We see a lot of growth coming for Miami in the next 10 years. (Already, there are some 150 passenger and cargo flights out of MIA weekly.)

Q: How is the 2016 outlook shaping up for LATAM?

A: This is a complicated year for us in terms of how the Latin American economies are behaving. Brazil hasn’t been stable for the past three years, and GDP is not only not growing, but it is decreasing. We’re not seeing a recovery for Brazil in 2017, either.

But the good news is we have a divided portfolio. Most of the Spanish-speaking countries are performing pretty well. (Spanish-speaking countries represent 75 percent of LATAM’s international passenger revenue.) It’s not all about Brazil.

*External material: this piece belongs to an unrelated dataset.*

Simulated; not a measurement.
{"formula": "SiP2O7", "space_group": "Pa-3", "property": "the optical frequencies, with the atoms that move in each", "method": {"name": "lattice dynamics at Γ, starting from the crystal as relaxed in BLYP", "program": "our DFT code", "run_in": "BLYP", "as_run": ["Our DFT code calculated the vibrations at Γ by perturbation theory in BLYP, for the relaxed crystal."], "in_general": "The harmonic frequencies at the zone centre of the primitive cell are calculated in the ground state's own method and magnetic order, for a metal or an insulator. They leave out the longitudinal shift, anharmonicity and the rest of the zone, so they can't show that a crystal is stable. Against 15 or more crystals' measurements, r²SCAN's and HSE06's highest frequency was typically 2 or 3% off, more if soft. Our DFT code gives the force constants, or VASP the forces on displaced atoms, from which our own scripts take them. The scripts impose the crystal's symmetry and the acoustic sum rule, and find the modes.", "caveats": ["This is the small average cell, with straight P–O–P links. The real cubic crystal has a cell 27 times as large, in which most are bent."]}, "notes": ["Our DFT code calculated the vibrations at Γ by perturbation theory in BLYP, for the relaxed crystal."], "structure": {"cell": {"a": 7.776}, "sites": [["Si", "4a", 0, 0, 0], ["P", "8c", 0.381, 0.381, 0.381], ["O", "4b", 0.5, 0.5, 0.5], ["O", "24d", 0.061, 0.6956, 0.3992]], "relaxed_in": "BLYP", "starting_structure": "a calculated one from the Materials Project"}, "values": {"lowest_optical_vibration_at_Γ_in_cm⁻¹": 92, "highest_vibration_at_Γ_without_the_longitudinal_shift_in_cm⁻¹": 1288}, "notes_on_the_results": {"notes": ["Optical vibrations at Γ in cm⁻¹, each with the element that has the largest share of its kinetic energy: 92 (×2, 85% O), 97 (×3, 99% O), 110 (×3, 85% O), 114 (73% O), 130 (×3, 92% O), 182 (71% O), 196 (×3, 72% O), 215 (×3, 94% O), 229 (×2, 85% O), 238 (92% O), 238 (×2, 64% O), 254 (×3, 80% O), 261 (×3, 89% O), 312 (×3, 57% O), 343 (×3, 83% O), 348 (×3, 47% O), 363 (×3, 86% O), 365 (97% O), 371 (×2, 59% O), 373 (×2, 93% O), 386 (×3, 88% O), 408 (×3, 53% O), 410 (47% O), 410 (×3, 86% O), 416 (×2, 90% O), 418 (×3, 69% O), 418 (×3, 83% O), 523 (×2, 60% O), 538 (×3, 69% O), 550 (×3, 51% O), 570 (49% Si), 588 (×3, 47% Si), 609 (×3, 37% Si), 619 (×2, 40% O), 638 (×3, 45% O), 671 (79% P), 689 (×3, 72% P), 979 (82% O), 979 (×3, 81% O), 1066 (×2, 62% O), 1070 (×3, 61% O), 1123 (×3, 87% O), 1128 (×3, 67% O), 1133 (×3, 92% O), 1134 (×2, 63% O), 1134 (96% O), 1144 (×3, 65% O), 1186 (91% O), 1288 (×3, 69% O). In a polar crystal these are the transverse frequencies.", "Each element's frequency in cm⁻¹, if one of its atoms moved in every primitive cell, all in step, with the other atoms held, as a root mean square over sites and directions: Si 488, P 730 and O 640. The root mean square of all the frequencies at Γ, with the three acoustic ones as zero, is 646 cm⁻¹."]}, "run_times": {"this_calculation": ["Our DFT code, BLYP DFPT Γ-point phonons with their ground state (40 atoms, 3×3×3 k-mesh): 27 s on 16 vCPUs (AMD EPYC)."]}}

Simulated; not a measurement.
{"series": "AlN with n Gd on cation sites, in a cell of 48 formula units, as a film at +1% strain", "what_changes": "the number n", "about": "These values are gathered from the members' own records, and the series may have further members that aren't given here. A pair of members is compared in the methods that have both. The methods disagree on it if two put it in opposite orders, each by more than any stated margin, and it's otherwise too close to tell if one is within that margin. Signs are counted likewise. A percentage is null where the mean size is within the margin. Agreement between methods doesn't show that they're right.", "quantities": [{"quantity": "the wurtzite phase's gap, in eV", "methods_and_checks": ["DFT, from structures that the learned potential PET-MAD proposed. Each semilocal functional has its own relaxations, and any other method is a single point on those of r²SCAN+rVV10. A film is a bulk cell, strained from its own composition's stress-free wurtzite phase. The gap counts a defect's level. The nearest checks against measurements follow. The HSE06 gap, against AlScN, AlBN, AlYN and ZnMgO films: 12% off on 13 values (mark 10%); the changes are 39% off; 7 of 8 go the right way. This missed our marks."], "members": [{"member": "n = 0 (Al48N48)", "r²SCAN+rVV10": 4.68, "r²SCAN": 4.69, "PBEsol": 3.91, "LDA": 4.21, "HSE06": 5.41, "G₀W₀@r²SCAN": 6.19}, {"member": "n = 4 (Al44Gd4N48)", "r²SCAN+rVV10": 4.0, "r²SCAN": 4.02, "PBEsol": 3.33, "LDA": 3.55, "HSE06": 4.75}, {"member": "n = 8 (Al40Gd8N48)", "r²SCAN+rVV10": 3.65, "r²SCAN": 3.67, "PBEsol": 3.05, "LDA": 3.17, "HSE06": 4.39}, {"member": "n = 16 (Al32Gd16N48)", "r²SCAN+rVV10": 2.86, "r²SCAN": 2.89, "PBEsol": 2.44, "LDA": 2.41, "HSE06": 3.6}], "agreement": {"margin": 0.03, "all methods": {"on_each_member's_sign": {"agree": 4, "disagree": 0}, "on_each_pair's_order": {"agree": 6, "disagree": 0}}, "r²SCAN against r²SCAN+rVV10": {"on_each_member's_sign": {"agree": 4, "disagree": 0}, "on_each_pair's_order": {"agree": 6, "disagree": 0}, "mean_difference": 0.02, "mean_absolute_difference_as_percent_of_the_mean_size": 0.5, "mean_absolute_difference_in_changes_between_members_as_percent_of_their_mean_size": 1.0}, "PBEsol against r²SCAN+rVV10": {"on_each_member's_sign": {"agree": 4, "disagree": 0}, "on_each_pair's_order": {"agree": 6, "disagree": 0}, "mean_difference": -0.615, "mean_absolute_difference_as_percent_of_the_mean_size": 16.2, "mean_absolute_difference_in_changes_between_members_as_percent_of_their_mean_size": 19.3}, "LDA against r²SCAN+rVV10": {"on_each_member's_sign": {"agree": 4, "disagree": 0}, "on_each_pair's_order": {"agree": 6, "disagree": 0}, "mean_difference": -0.462, "mean_absolute_difference_as_percent_of_the_mean_size": 12.2, "mean_absolute_difference_in_changes_between_members_as_percent_of_their_mean_size": 1.9}, "HSE06 against r²SCAN+rVV10": {"on_each_member's_sign": {"agree": 4, "disagree": 0}, "on_each_pair's_order": {"agree": 6, "disagree": 0}, "mean_difference": 0.74, "mean_absolute_difference_as_percent_of_the_mean_size": 19.5, "mean_absolute_difference_in_changes_between_members_as_percent_of_their_mean_size": 1.0}}}, {"quantity": "the barrier to uniform reversal by the layered hexagonal structure, in meV per formula unit", "methods_and_checks": ["DFT, from structures that the learned potential PET-MAD proposed. Each semilocal functional has its own relaxations, and any other method is a single point on those of r²SCAN+rVV10. A film is a bulk cell, strained from its own composition's stress-free wurtzite phase. Barriers have no measured values. The nearest checks against measurements follow, for r²SCAN+rVV10. The steepest slope of a uniform reversal's energy against its polarisation, in stress-free cells, against alloy films' coercive fields: 4.0 times as large on 9 values (mark 50%). This missed our marks. In clamped AlScN it's 6 times. Films switch by nuclei and moving walls. That slope's relative changes, against those of coercive fields: the changes are 39% off; 12 of 14 go the right way. This met our marks."], "members": [{"member": "n = 0 (Al48N48)", "r²SCAN+rVV10": 356.3, "r²SCAN": 363.1, "PBEsol": 321.0, "LDA": 325.9, "HSE06": 353.6, "RPA@r²SCAN": 359.3}, {"member": "n = 4 (Al44Gd4N48)", "r²SCAN+rVV10": 354.1, "r²SCAN": 359.4, "PBEsol": 314.0, "LDA": 320.1, "HSE06": 351.1}, {"member": "n = 8 (Al40Gd8N48)", "r²SCAN+rVV10": 368.8, "r²SCAN": 371.2, "PBEsol": 325.4, "LDA": 334.4, "HSE06": 365.3}, {"member": "n = 16 (Al32Gd16N48)", "r²SCAN+rVV10": 325.3, "r²SCAN": 322.4, "PBEsol": 290.8, "LDA": 301.3, "HSE06": 321.7}], "agreement": {"margin": 2.0, "all methods": {"on_each_member's_sign": {"agree": 4, "disagree": 0}, "on_each_pair's_order": {"agree": 6, "disagree": 0}}, "r²SCAN against r²SCAN+rVV10": {"on_each_member's_sign": {"agree": 4, "disagree": 0}, "on_each_pair's_order": {"agree": 6, "disagree": 0}, "mean_difference": 2.9, "mean_absolute_difference_as_percent_of_the_mean_size": 1.2, "mean_absolute_difference_in_changes_between_members_as_percent_of_their_mean_size": 24.1}, "PBEsol against r²SCAN+rVV10": {"on_each_member's_sign": {"agree": 4, "disagree": 0}, "on_each_pair's_order": {"agree": 6, "disagree": 0}, "mean_difference": -38.3, "mean_absolute_difference_as_percent_of_the_mean_size": 10.9, "mean_absolute_difference_in_changes_between_members_as_percent_of_their_mean_size": 23.7}, "LDA against r²SCAN+rVV10": {"on_each_member's_sign": {"agree": 4, "disagree": 0}, "on_each_pair's_order": {"agree": 6, "disagree": 0}, "mean_difference": -30.7, "mean_absolute_difference_as_percent_of_the_mean_size": 8.7, "mean_absolute_difference_in_changes_between_members_as_percent_of_their_mean_size": 26.2}, "HSE06 against r²SCAN+rVV10": {"on_each_member's_sign": {"agree": 4, "disagree": 0}, "on_each_pair's_order": {"agree": 6, "disagree": 0}, "mean_difference": -3.2, "mean_absolute_difference_as_percent_of_the_mean_size": 0.9, "mean_absolute_difference_in_changes_between_members_as_percent_of_their_mean_size": 2.4}}}, {"quantity": "the barrier on the lowest free path found, in meV per formula unit", "methods_and_checks": ["DFT, from structures that the learned potential PET-MAD proposed. Each semilocal functional has its own relaxations, and any other method is a single point on those of r²SCAN+rVV10. A film is a bulk cell, strained from its own composition's stress-free wurtzite phase. On a free path the rows of atoms needn't reverse in step, so its barrier depends on the cell's size. Barriers have no measured values. The nearest checks against measurements follow, for r²SCAN+rVV10. The steepest slope of a uniform reversal's energy against its polarisation, in stress-free cells, against alloy films' coercive fields: 4.0 times as large on 9 values (mark 50%). This missed our marks. In clamped AlScN it's 6 times. Films switch by nuclei and moving walls. That slope's relative changes, against those of coercive fields: the changes are 39% off; 12 of 14 go the right way. This met our marks."], "members": [{"member": "n = 0 (Al48N48)", "r²SCAN+rVV10": 91.8, "r²SCAN": 88.4, "PBEsol": 89.2, "LDA": 92.5, "HSE06": 89.1}, {"member": "n = 4 (Al44Gd4N48)", "r²SCAN+rVV10": 68.5, "r²SCAN": 65.3, "PBEsol": 67.2, "LDA": 70.0, "HSE06": 65.1}, {"member": "n = 8 (Al40Gd8N48)", "r²SCAN+rVV10": 62.2, "r²SCAN": 59.1, "PBEsol": 60.9, "LDA": 63.5, "HSE06": 58.4}, {"member": "n = 16 (Al32Gd16N48)", "r²SCAN+rVV10": 29.0, "r²SCAN": 23.6, "PBEsol": 32.0, "LDA": 35.4, "HSE06": 19.8}], "agreement": {"margin": 2.0, "all methods": {"on_each_member's_sign": {"agree": 4, "disagree": 0}, "on_each_pair's_order": {"agree": 6, "disagree": 0}}, "r²SCAN against r²SCAN+rVV10": {"on_each_member's_sign": {"agree": 4, "disagree": 0}, "on_each_pair's_order": {"agree": 6, "disagree": 0}, "mean_difference": -3.77, "mean_absolute_difference_as_percent_of_the_mean_size": 6.0, "mean_absolute_difference_in_changes_between_members_as_percent_of_their_mean_size": 3.6}, "PBEsol against r²SCAN+rVV10": {"on_each_member's_sign": {"agree": 4, "disagree": 0}, "on_each_pair's_order": {"agree": 6, "disagree": 0}, "mean_difference": -0.55, "mean_absolute_difference_as_percent_of_the_mean_size": 3.3, "mean_absolute_difference_in_changes_between_members_as_percent_of_their_mean_size": 8.6}, "LDA against r²SCAN+rVV10": {"on_each_member's_sign": {"agree": 4, "disagree": 0}, "on_each_pair's_order": {"agree": 6, "disagree": 0}, "mean_difference": 2.47, "mean_absolute_difference_as_percent_of_the_mean_size": 3.9, "mean_absolute_difference_in_changes_between_members_as_percent_of_their_mean_size": 8.9}, "HSE06 against r²SCAN+rVV10": {"on_each_member's_sign": {"agree": 4, "disagree": 0}, "on_each_pair's_order": {"agree": 6, "disagree": 0}, "mean_difference": -4.78, "mean_absolute_difference_as_percent_of_the_mean_size": 7.6, "mean_absolute_difference_in_changes_between_members_as_percent_of_their_mean_size": 10.2}}}, {"quantity": "the polarisation that reverses by the layered hexagonal structure, in μC/cm²", "methods_and_checks": ["DFT, from structures that the learned potential PET-MAD proposed. Each semilocal functional has its own relaxations, and any other method is a single point on those of r²SCAN+rVV10. A film is a bulk cell, strained from its own composition's stress-free wurtzite phase. The nearest checks against measurements follow, for r²SCAN+rVV10. The polarisation, against the remanent one of AlScN, AlBN, AlYN, AlGdN, GaScN and ZnMgO films: 7% off on 15 values (mark 10%); the changes are 37% off; 6 of 6 go the right way. This met our marks."], "members": [{"member": "n = 0 (Al48N48)", "r²SCAN+rVV10": 130.3, "r²SCAN": 130.0, "PBEsol": 128.9, "LDA": 131.0}, {"member": "n = 4 (Al44Gd4N48)", "r²SCAN+rVV10": 122.4, "r²SCAN": 122.3, "PBEsol": 121.1, "LDA": 122.9}, {"member": "n = 8 (Al40Gd8N48)", "r²SCAN+rVV10": 116.4, "r²SCAN": 116.2, "PBEsol": 114.9, "LDA": 116.6}, {"member": "n = 16 (Al32Gd16N48)", "r²SCAN+rVV10": 103.0, "r²SCAN": 102.9, "PBEsol": 101.5, "LDA": 102.9}], "agreement": {"margin": 0.3, "all methods": {"on_each_member's_sign": {"agree": 4, "disagree": 0}, "on_each_pair's_order": {"agree": 6, "disagree": 0}}, "r²SCAN against r²SCAN+rVV10": {"on_each_member's_sign": {"agree": 4, "disagree": 0}, "on_each_pair's_order": {"agree": 6, "disagree": 0}, "mean_difference": -0.175, "mean_absolute_difference_as_percent_of_the_mean_size": 0.1, "mean_absolute_difference_in_changes_between_members_as_percent_of_their_mean_size": 0.8}, "PBEsol against r²SCAN+rVV10": {"on_each_member's_sign": {"agree": 4, "disagree": 0}, "on_each_pair's_order": {"agree": 6, "disagree": 0}, "mean_difference": -1.43, "mean_absolute_difference_as_percent_of_the_mean_size": 1.2, "mean_absolute_difference_in_changes_between_members_as_percent_of_their_mean_size": 0.8}, "LDA against r²SCAN+rVV10": {"on_each_member's_sign": {"agree": 4, "disagree": 0}, "on_each_pair's_order": {"agree": 6, "disagree": 0}, "mean_difference": 0.325, "mean_absolute_difference_as_percent_of_the_mean_size": 0.3, "mean_absolute_difference_in_changes_between_members_as_percent_of_their_mean_size": 3.1}}}]}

Q: As someone who is in the air a lot, do you have a travel tip, a packing tip that you’d like to share?

A: [Chiozza reaches for a backpack he keeps in the corner of his office, so he always has a carry-on ready to travel at a moment’s office.]

This is what I always carry: My computer goes here, my chargers here. Don’t call me crazy, but here I have my wallet, my second wallet, and then my third wallet. I carry three wallets. I have my South American wallet with my South American insurance card, my IDs, my driver’s license, credit cards. Then I have a European wallet with euros and European cards, and I have a separate wallet ready for London. This is my ChapStick. I also have headphones, various adapters. I also have three passports: Argentinian, Spanish and Italian. Just in case, I’m ready.

I also have my fourth wallet — to use in Florida.

My other tip is that if you like to travel, choose a bank that doesn’t charge extra fees when you use credit or debit cards internationally. I carry very little money; it’s very old-fashioned.

Pablo M. Chiozza

Job title: Senior vice president USA, Canada and Caribbean, LATAM Airlines Group

Age: 41

Experience: Managed the merger between LAN and TAM North America workforce and passenger business; in current position since 2012; former vice president, USA, Canada and Caribbean for LAN; commercial director for LAN Argentina based in Buenos Aires and commercial director for LAN in Europe.

Education: Industrial engineering degree from Instituto Tecnológico de Buenos Aires.

Personal: Born in Argentina. Married with one son. Avid traveler and outdoorsman. Among his favorite destinations in Latin America: the Galapagos Islands, Iguazú Falls, Machu Picchu and Easter Island.